Exercise directions: Pull each line with the string "electron" from the entries.

Data to use:
Simulation summary

According to G0W0+BSE, rubidium iodate in R3m (keeping the CsIO3 lattice) has a binding energy of the lowest direct exciton of 1.102 eV, an energy of the lowest bright exciton of 4.203 eV and a refractive index at 589 nm with excitons of 1.815.
At the HSE06+BSE level, ordered In0.5Al0.5Cl3 in C2 (under biaxial strain of +1% in the (001) plane, other dimensions fixed) shows a binding energy of the lowest direct exciton of 1.324 eV, an energy of the lowest bright exciton of 4.192 eV and a refractive index at 589 nm with excitons of 1.938.
According to HSE06+BSE, Sc2ZnO4 (scandium zinc oxide) in R3m (at a pressure of 4 GPa) has a binding energy of the lowest direct exciton of 0.398 eV, an energy of the lowest bright exciton of 4.427 eV and a refractive index at 589 nm with excitons of 2.102.
At the HSE06+BSE level, orthorhombic tridymite (silica) in C222_1 (-3% [001] uniaxial strain) shows a binding energy of the lowest direct exciton of 1.298 eV and a refractive index at 589 nm with excitons of 1.539. Measurements on unstrained SiO2 (amorphous, fused silica glass) find a refractive index of 1.458 (at 589 nm). Measurements on unstrained SiO2 (α-quartz, P3121) find an exciton binding energy of 0.6 eV (single crystal, approximate, absorption edge minus first exciton peak).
DFT results

With MACE-MPA-0 (machine-learned potential), we obtain for GaAlAsSb (No. 160) (+0.8% biaxial strain in the (0001) plane) an energy relative to the unstrained cell of 1.274 meV/atom and a mean in-plane stress, positive in tension of 0.955 GPa.

With PBE, we obtain for MnZnO2 (No. 26) (-2% biaxial strain in the (001) plane) (remark: doubtful) a density of states within about 0.2 eV of the Fermi level of 0.064 states/eV per atom and a spin polarisation near the Fermi level of 74.82 %.

With LDA, we obtain for NaCl-type tin selenide a volume of 26.4 Å³/atom. Experiment gives SnSe (Fm-3m) a volume of 27.27 Å³/atom (diffraction).

Calculations on Ti2PdZn (No. 123) (+2% biaxial strain in the (001) plane) with PBE yield a volume of 15.9 Å³/atom.

With PET-OMat-S (machine-learned potential), we obtain for NiAl6 (I4/mmm) a volume of 15.1 Å³/atom.

With PET-OMAD-S (machine-learned potential), we obtain for copper indium oxide (CuInO2) (No. 160) (+1.5% uniaxial strain along [11-20]) a volume of 13.4 Å³/atom. Experimentally, unstrained CuInO2 (R-3m) has a volume of 13.60 Å³/atom (diffraction).

Calculations on hexagonal InGaO3 (No. 194) (+2% biaxial strain in the (0001) plane) with rev-vdW-DF2 yield a mean electron mass of 0.18 m_e.

With PBEsol, we obtain for Al3PAs2 (No. 44) (-1% uniaxial strain along [010]) a volume of 22.0 Å³/atom.

With GLLB-SC, we obtain for CdBe3F8 (C2/m) a mean electron mass of 0.73 m_e.

Calculations on lithium oxide (Li2O) (No. 225) with GW (G0W0@PBE) yield a calculated smallest direct gap of 7.848 eV.

Calculations on CsCl-type cobalt monosilicide with PW91 (remark: doubtful: it includes the strain energy of another functional's geometry) yield an energy relative to the P213 structure of 213.0 meV/atom.

Calculations on ordered CrSe0.5Te0.5 (No. 156) (on the lattice of Mn2SeTe) with PBE yield a mean distance to the nearest neighbour of 2.736 Å and a mean distance from the Cr site to its 7 nearest neighbours of 2.795 Å.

Solution for this task:
Calculations on hexagonal InGaO3 (No. 194) (+2% biaxial strain in the (0001) plane) with rev-vdW-DF2 yield a mean electron mass of 0.18 m_e.
With GLLB-SC, we obtain for CdBe3F8 (C2/m) a mean electron mass of 0.73 m_e.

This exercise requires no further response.